Photo from the National Park Service

If there is a small population of mountain lions roaming the sparsely populated Interior, it may be some time before physical evidence is found to confirm that. Mountain lions are largely nocturnal, furtive, silent, and solitary. They typically have population densities that are quite low, roughly 0.5 animals per 100 square kilometers. Even on Vancouver Island, the highest known concentration of the animals anywhere, the population runs 1 animal per 53 square kilometers. In other words, even when there are a lot of them, there just isn’t that many of them. At an expected ultra low density at the extreme fringe of their range, sighting one would be extremely lucky.

Will mountain lions eventually establish a permanent breeding population in Alaska? Perhaps they already have and we just don’t know it yet.

6 comments

I live on lake Iliamna in SW Alaska and have see a mountain lion there, At first I didn’t tell too many people as I figured they wouldn’t believe me, then a friend of mine who I had not mentioned my sighting to, out of the blue mentioned he had seen a mountain lion – both during the same season.

Keith April 17, 2021

In two places I have lived here on the northern border of Washington, both in Oroville, where there was one in someones yard on Lake Osoyoos, and it had to be transported up into the hills. And since then, there was another one. Also, I live near Bellingham, and several have been sighted near town. One also was reported in someones yard here in Lynden, WA. It stands to reason, as stated above that they could move up the coast easily to SE Alaska.
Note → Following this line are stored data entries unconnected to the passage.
Simulation summary

formula, symmetry, case, method, remark, result, measured
alpha-dilithium oxide, -, +2.25% [001]/[110] shear strain, DFT (r2SCAN), -, frequency of the lowest Γ-point optical mode (negative values denote imaginary frequencies) 440.1 1/cm; direction-averaged optical dielectric constant 2.736; mean long-wavelength refractive index 1.654, "unstrained Li2O (Fm-3m): electronic permittivity = 2.68 (infrared reflectivity); unstrained Li2O (antifluorite (C1), Fm-3m): refractive index = 1.644 (at 589 nm)"
AlGe₂Sb, "I4̄2d, #122", -0.8% equibiaxial strain in (001), MS1, -, E_strained − E_unstrained 1.228 meV per atom; direction-averaged in-plane stress σip (positive for tension) -0.912 GPa, -
IrO2, P42/mnm, -, DFT-PBEsol, -, "electronic DOS in a window of about ±0.4 eV centered on the Fermi energy 0.462 states/eV per atom; ħω_p (directional average) 3.954 eV; bare in-plane plasma frequency ωp,ab 4.264 eV; c-axis Drude plasma frequency 3.243 eV; direction-averaged ρλ 11.82 10⁻¹⁶ Ω m²; ρλ perpendicular to the c-axis 10.58 10⁻¹⁶ Ω m²", -
ZrGeO4, I41/a, -, DFT-PBEsol, -, theoretical direct band gap 4.018 eV, -
Sn₂Ge₅Pb, "R3m, #160", -, optB88-vdW, -, theoretical E_gap 0.0 eV, -
BeCdSe₂, "Cm, #8", -2.25% biaxial (010) strain at constant perpendicular cell length, DFT (r2SCAN), -, theoretical direct band gap 2.290 eV, -
SrCoRuGe₂, "I4̄m2, #119", -, hybrid DFT (HSE06), -, mean atomic volume 18 Å3/atom, -
Ba10InGa, I4/mmm, -, DFT (r2SCAN), -, density 3.840 g cm⁻³; ⟨dNN⟩ 3.939 angstrom; a-axis lattice constant 6.072 angstrom; c lattice constant 36.55 angstrom; mean bond length at the Ga site for 8-fold coordination 3.584 angstrom; mean bond length at the In site for 8-fold coordination 3.584 angstrom, -
SnSiGe₂, "P4̄m2, #115", under an applied pressure of 0.5 GPa, DFT-PBEsol, -, mean atomic volume 24 Å3/atom, -
L12 TiPt₃, "Pm3̄m, #221", -, DFT-PBEsol, without LO-TO splitting, top zone-centre optical mode 178 1/cm, -
GaIn₃As₂PSb, "Pm, #6", -, DFT (r2SCAN), -, density 5.319 g cm⁻³; ⟨dNN⟩ 2.574 angstrom; a-axis lattice constant 7.431 angstrom; b 4.287 angstrom; c lattice constant 7.456 angstrom; conventional-cell β 109.6 °, -
FeCo, "Amm2, #38", -, MACE-MPA-0 (machine-learned potential), without LO-TO splitting, top zone-centre optical mode 215 1/cm, -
MoO2Br2 [Cc] (temperature: 300, mass of: Br, mass: 16.0) was studied in Boltzmann equation in r2SCAN+D4, with Br's mass set to 16, where its κ_l,avg (300 K, BTE, r2SCAN, mass of one element modified) equals 2.98 W/m-K, its largest principal value of the r2SCAN BTE lattice thermal conductivity tensor at 300 K with the mass of one element artificially altered equals 4.64 W/m-K, its r2SCAN BTE phonon thermal conductivity κ_ph in the direction of poorest heat conduction at 300 K, with one element assigned a different mass equals 0.70 W/m-K, its κ_L,max/κ_L,min at 300 K (r²SCAN, BTE, mass of one element modified) equals 6.64, its isotopically pure average lattice thermal conductivity at 300 K (r2SCAN, BTE, one element's mass changed) equals 3.01 W/m-K and its mean relative phonon linewidth at 300 K (BTE, r2SCAN, one element's mass changed) equals 2.54 %.

wurtzite-derived Mg2SbN3 [Cmc21] (temperature: 300, mass of: Sb, mass: 50.9) was studied in Boltzmann equation in r2SCAN, with Sb's mass set to 50.9, where its κ_l,avg (300 K, BTE, r2SCAN, mass of one element modified) equals 55.48 W/m-K, its largest principal value of the r2SCAN BTE lattice thermal conductivity tensor at 300 K with the mass of one element artificially altered equals 64.06 W/m-K, its r2SCAN BTE phonon thermal conductivity κ_ph in the direction of poorest heat conduction at 300 K, with one element assigned a different mass equals 49.41 W/m-K, its κ_L,max/κ_L,min at 300 K (r²SCAN, BTE, mass of one element modified) equals 1.30, its isotopically pure average lattice thermal conductivity at 300 K (r2SCAN, BTE, one element's mass changed) equals 58.39 W/m-K and its mean relative phonon linewidth at 300 K (BTE, r2SCAN, one element's mass changed) equals 0.44 %.

Within Boltzmann equation in r2SCAN, with Zn's mass set to 20, Ca2ZnN2 [#139] (temperature: 300, mass of: Zn, mass: 20.0) is found to have a κ_l,avg (300 K, BTE, r2SCAN, mass of one element modified) of 13.02 W/m-K, a largest principal value of the r2SCAN BTE lattice thermal conductivity tensor at 300 K with the mass of one element artificially altered of 13.11 W/m-K, a r2SCAN BTE phonon thermal conductivity κ_ph in the direction of poorest heat conduction at 300 K, with one element assigned a different mass of 12.98 W/m-K, a κ_L,max/κ_L,min at 300 K (r²SCAN, BTE, mass of one element modified) of 1.01, an isotopically pure average lattice thermal conductivity at 300 K (r2SCAN, BTE, one element's mass changed) of 13.63 W/m-K and a mean relative phonon linewidth at 300 K (BTE, r2SCAN, one element's mass changed) of 1.40 %.

Within Boltzmann equation in r2SCAN, with Zn's mass set to 24.3, MgZnTi2O6 [R3] (temperature: 300, mass of: Zn, mass: 24.3) is found to have a κ_l,avg (300 K, BTE, r2SCAN, mass of one element modified) of 8.21 W/m-K, a largest principal value of the r2SCAN BTE lattice thermal conductivity tensor at 300 K with the mass of one element artificially altered of 8.54 W/m-K, a r2SCAN BTE phonon thermal conductivity κ_ph in the direction of poorest heat conduction at 300 K, with one element assigned a different mass of 7.55 W/m-K, a κ_L,max/κ_L,min at 300 K (r²SCAN, BTE, mass of one element modified) of 1.13, an isotopically pure average lattice thermal conductivity at 300 K (r2SCAN, BTE, one element's mass changed) of 8.27 W/m-K and a mean relative phonon linewidth at 300 K (BTE, r2SCAN, one element's mass changed) of 2.29 %.
Simulation summary

Calculations on an In atom (with a share of the trapped electrons; neighbours O at 2.06, 2.20, 2.27 and 2.54 Å; nearest metal In at 2.88 Å; 1.86 Å from the defect) at an O vacancy (charge 0; the missing O was bonded to 3 In; nearest metals In at 1.9 Å, In at 2.0 Å, In at 2.1 Å, Zn at 2.9 Å and Ga at 3.4 Å) in a-InGaZnO4 obtained at a quenching rate of 3 K ps⁻¹ with HSE06 on r²SCAN geometries (remark: such values missed their lab check, which had only other elements; a learned potential made the glass; the sign means little, as η is near 1) yield a quadrupole coupling C_Q of ¹¹⁵In of 320 MHz and a field-gradient asymmetry η of 0.93.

InS in I4/mmm, point defect Pᵢ by r²SCAN, against HSE06's band edges -> donor energy level below the bottom of the conduction band 0.15 eV, EA − EV 0.47 eV, depth of the defect's deepest level from the nearer band edge 0.15 eV
Ga3AlP4 in I-42m, Ni on Al's site by r²SCAN, against HSE06's band edges -> donor energy level below the bottom of the conduction band 2.16 eV, EA − EV 0.92 eV, depth of the defect's deepest level from the nearer band edge 0.92 eV
In₄Sn₃O₁₂ in P1̄, point defect Na_In by r²SCAN, against HSE06's band edges -> donor energy level below the bottom of the conduction band 1.29 eV, EA − EV 1.49 eV, depth of the defect's deepest level from the nearer band edge 1.29 eV
WZ InAs, point defect Kᵢ by a hydrogen-like model (on r²SCAN+rVV10's band mass) (remark: a hydrogen-like estimate) -> donor energy level below the bottom of the conduction band 0.00 eV, depth of the defect's deepest level from the nearer band edge 0.00 eV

{"compound": "(10-14) facet of CoCl2", "system": "reaction Co* + Cl* + H2(g) → CoH* + HCl(g) at a top Co atom (originally bonded to 5 Cl), A = 1.49 nm² per surface cell", "method": "rev-vdW-DF2//r²SCAN+rVV10", "remark": "not checked against measurements; another spin state is close in energy; its electronic state is in doubt", "reaction energy of ligand uptake [eV]": 1.61}
{"compound": "GaN(0001), with three Cl for every four top Ga atoms", "system": "reaction Ga* + Cl* + CH4(g) → Ga(CH3)* + HCl(g) at a top Ga atom (originally bonded to 3 N and 2 Cl), 1.05 nm² cell", "method": "RPBE//r²SCAN+rVV10", "remark": "not checked against measurements; the polar slab has an unscreened field", "reaction energy of ligand uptake [eV]": 1.26}
{"compound": "fluorinated wurtzite ZnO(10-10), with 11.9 F per nm²", "system": "reaction Zn* + F* + H(Me2amd)(g) → Zn(Me2amd)* + HF(g) (Me2amd = N,N'-dimethylacetamidinate) at a top Zn atom (originally bonded to 4 F and 1 O), 1.34 nm² cell", "method": "rev-vdW-DF2//r²SCAN+rVV10", "remark": "not checked against measurements; the surface is metastable, as it has a lower form", "reaction energy of ligand uptake [eV]": -0.41}
{"compound": "α-cristobalite SiO2(101) with 4.9 F atoms per nm²", "system": "reaction Si* + F* + SiI4(g) → SiI* + SiFI3(g) at a top Si atom (originally bonded to 3 O and 1 F), A = 1.63 nm² per surface cell", "method": "r²SCAN+rVV10", "remark": "not checked against measurements", "reaction energy of ligand uptake [eV]": 0.18}
{"compound": "amorphous Al2O3 with 7.2 F per nm²", "system": "reaction Al(HCOO)2* + F* + HCOOH(g) → Al(HCOO)3* + HF(g) at a top Al atom (originally bonded to 2 O and 2 F), 1.11 nm² cell", "method": "rev-vdW-DF2//r²SCAN+rVV10", "remark": "not checked against measurements; a state may be metastable; one patch of a glass that a learned potential made; the surface is metastable, as it has a lower form", "reaction energy of ligand uptake [eV]": -0.17}
{"compound": "(100) facet of HfF4", "system": "reaction HfH3* + F* + SiH4(g) → HfH4* + SiH3F(g) at a top Hf atom (originally bonded to 6 F), A = 1.52 nm² per surface cell", "method": "RPBE//r²SCAN+rVV10", "remark": "not checked against measurements", "reaction energy of ligand uptake [eV]": 0.91}
{"compound": "(0001) facet of LaF3", "system": "reaction La(OiPr)* + F* + iPrOH(g) → La(OiPr)2* + HF(g) at a top La atom (originally bonded to 9 F), A = 1.33 nm² per surface cell", "method": "rev-vdW-DF2//r²SCAN+rVV10", "remark": "not checked against measurements", "reaction energy of ligand uptake [eV]": 0.41}
{"compound": "five-coordinate site of α-AlF3(01-12)", "system": "reaction Al* + F* + SiCl4(g) → AlCl* + SiFCl3(g) at a top Al atom (originally bonded to 5 F), A = 1.92 nm² per surface cell", "method": "rev-vdW-DF2//r²SCAN+rVV10", "remark": "not checked against measurements; a state may be metastable", "reaction energy of ligand uptake [eV]": 0.49}
{"compound": "fluorinated rutile SnO2 (110) facet with 9.3 × 10¹⁴ F atoms/cm²", "system": "reaction Sn(CH3)3* + F* + CH4(g) → Sn(CH3)4* + HF(g) at a top Sn atom (originally bonded to 5 O and 1 F), A = 1.29 nm² per surface cell", "method": "rev-vdW-DF2//r²SCAN+rVV10", "remark": "not checked against measurements; a state may be metastable; sensitive to the slab's thickness; the last uptake includes an O atom's return to its site", "reaction energy of ligand uptake [eV]": 2.44}
{"compound": "non-crystalline HfOF2", "system": "reaction Hf* + F* + HCl(g) → HfCl* + HF(g) at a top Hf atom (originally bonded to 6 F), A = 1.39 nm² per surface cell", "method": "RPBE//r²SCAN+rVV10", "remark": "not checked against measurements; one site of one small amorphous model", "reaction energy of ligand uptake [eV]": 0.30}
{"compound": "bare bixbyite In2O3(111)", "system": "reaction InCl3(CO)* + CO(g) → InCl3(CO)2* at a top In atom (originally bonded to 5 O), 1.78 nm² cell", "method": "RPBE//r²SCAN+rVV10", "remark": "not checked against measurements; a state may be metastable", "reaction energy of ligand uptake [eV]": 0.03}
{"compound": "clean MgO(100)", "system": "reaction Mg(Me2amd)* + H(Me2amd)(g) → Mg(Me2amd)2* + H* (on O) (Me2amd = N,N'-dimethylacetamidinate) at a top Mg atom (originally bonded to 5 O), A = 1.41 nm² per surface cell", "method": "ωB97M-V//r²SCAN+rVV10", "remark": "not checked against measurements; a state may be metastable", "reaction energy of ligand uptake [eV]": -0.34}
{"compound": "ZrF4 (β polymorph), (100) surface", "system": "reaction Zr* + F* + HCOOH(g) → Zr(HCOO)* + HF(g) at a top Zr atom (originally bonded to 6 F), A = 1.54 nm² per surface cell", "method": "HSE06-D3(BJ)//r²SCAN+rVV10", "remark": "not checked against measurements", "reaction energy of ligand uptake [eV]": -0.47}
{"compound": "bare anatase TiO2(101)", "system": "reaction Ti(HCOO)2* + HCOOH(g) → Ti(HCOO)3* + H* (on O) at a top Ti atom (originally bonded to 5 O), A = 1.55 nm² per surface cell", "method": "HSE06-D3(BJ)//r²SCAN+rVV10", "remark": "not checked against measurements; a state may be metastable", "reaction energy of ligand uptake [eV]": -0.68}
{"compound": "(110) facet of MgF2", "system": "reaction Mg* + CO(g) → Mg(CO)* at a top Mg atom (originally bonded to 5 F), A = 1.58 nm² per surface cell", "method": "rev-vdW-DF2//r²SCAN+rVV10", "remark": "not checked against measurements", "reaction energy of ligand uptake [eV]": -0.49}
{"compound": "amorphous AlOF", "system": "reaction Al(C2H5)* + F* + Zn(C2H5)2(g) → Al(C2H5)2* + ZnF(C2H5)(g) at a top Al atom (originally bonded to 4 F and 2 O), in a rebuilt form of the surface, 1.39 nm² cell", "method": "RPBE//r²SCAN+rVV10", "remark": "not checked against measurements; a state may be metastable; one site of one small amorphous model", "reaction energy of ligand uptake [eV]": 1.98}
{"compound": "a-HfO2 surface, F surface density 6.7 nm⁻²", "system": "reaction Hf(py)* + pyridine(g) → Hf(py)2* (py = pyridine) at a top Hf atom (originally bonded to 5 F and 1 O), A = 1.19 nm² per surface cell", "method": "ωB97M-V//r²SCAN+rVV10", "remark": "not checked against measurements; a state may be metastable; one patch of a glass that a learned potential made; the surface is metastable, as it has a lower form", "reaction energy of ligand uptake [eV]": -1.09}
{"compound": "fluorinated m-ZrO2(-111) with 18.0 F/nm²", "system": "reaction ZrH* + F* + H2(g) → ZrH2* + HF(g) at a top Zr atom (originally bonded to already come out onto the surface, 6.4 Å from its site, and has 6 F), reconstructed surface, 1.33 nm² cell", "method": "rev-vdW-DF2//r²SCAN+rVV10", "remark": "not checked against measurements; includes a rearrangement of the surface; the surface has many rebuilt forms, and lower ones may exist; the surface is metastable, as it has a lower form", "reaction energy of ligand uptake [eV]": 1.72}
{"compound": "Cu(111) with an adatom", "system": "reaction CuCl* + NH3(g) → CuCl(NH3)* at the added Cu atom (originally bonded to 3 Cu), A = 1.37 nm² per surface cell", "method": "rev-vdW-DF2//r²SCAN+rVV10", "remark": "not checked against measurements; a state may be metastable", "reaction energy of ligand uptake [eV]": -1.08}
{"compound": "(10-14) facet of MnCl2", "system": "reaction Mn* + pyridine(g) → Mn(py)* (py = pyridine) at a top Mn atom (originally bonded to 5 Cl), A = 1.58 nm² per surface cell", "method": "r²SCAN+rVV10", "remark": "not checked against measurements", "reaction energy of ligand uptake [eV]": -1.22}
{"compound": "fluorinated β-Ga2O3(010), with 11.6 F per nm²", "system": "reaction Ga(CH3)2* + F* + Al(CH3)3(g) → Ga(CH3)3* + AlF(CH3)2(g) at a top Ga atom (originally bonded to 3 F and 2 O), 1.37 nm² cell", "method": "HSE06-D3(BJ)//r²SCAN+rVV10", "remark": "not checked against measurements; a state may be metastable; the surface is metastable, as it has a lower form", "reaction energy of ligand uptake [eV]": -0.18}
{"compound": "(10-10) facet of LaCl3", "system": "reaction La(hfac)* + Cl* + Hhfac(g) → La(hfac)2* + HCl(g) at a top La atom (originally bonded to 8 Cl), A = 1.96 nm² per surface cell", "method": "ωB97M-V//r²SCAN+rVV10", "remark": "not checked against measurements", "reaction energy of ligand uptake [eV]": -0.43}
{"compound": "non-crystalline HfF4", "system": "reaction HfI2* + F* + SiI4(g) → HfI3* + SiFI3(g) at a top Hf atom (originally bonded to 6 F), A = 1.39 nm² per surface cell", "method": "ωB97M-V//r²SCAN+rVV10", "remark": "not checked against measurements; a state may be metastable; one site of one small amorphous model", "reaction energy of ligand uptake [eV]": 0.02}
{"compound": "ScF3(100) at its fivefold site", "system": "reaction Sc* + F* + HCl(g) → ScCl* + HF(g) at a top Sc atom (originally bonded to 5 F), 1.62 nm² cell", "method": "r²SCAN+rVV10", "remark": "not checked against measurements", "reaction energy of ligand uptake [eV]": 0.04}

D. Bramhall April 17, 2021

I encountered a cougar in anchorage alaska this last summer it was terrifying, it was stalking me on a trail a couple hrs into a hike on basher trail by botanical gardens, my fiance spotted it on the trail, she thought it was our dog at first!! It was literally 30 ft away from me and my dog finally came and took of into the woods and that huge cat flew up a tree this was August 2020.

Kevin April 17, 2021

I have lived in Tok and still do since 1965. I have a number of friends and or people i know personally that have actually seen the Cougar(s) in the Tok area.. and right in Tok . And these folks i know are very experienced in what a Cougar looks like, so they are NOT seeing Lynx or dogs or house cats for example. I wish I could see one!! :)

Kathy Olding April 17, 2021

I remember when I was young and Missouri was seeing the first sightings and even after a farmer showed up with one he shot that was attacking his cattle the conservation department denied they existed, though I suspect that was more to avoid a panic. I suspect it will be the same in alaska until someone gets lucky.

Dave April 17, 2021

I agree with this article. During my seven decades living in northern Minnesota and Wisconsin credible sightings including several by me have occurred with greater frequency. Photographs and tracks have verified many sightings. So far they seem like good neighbors so I hope people welcome them.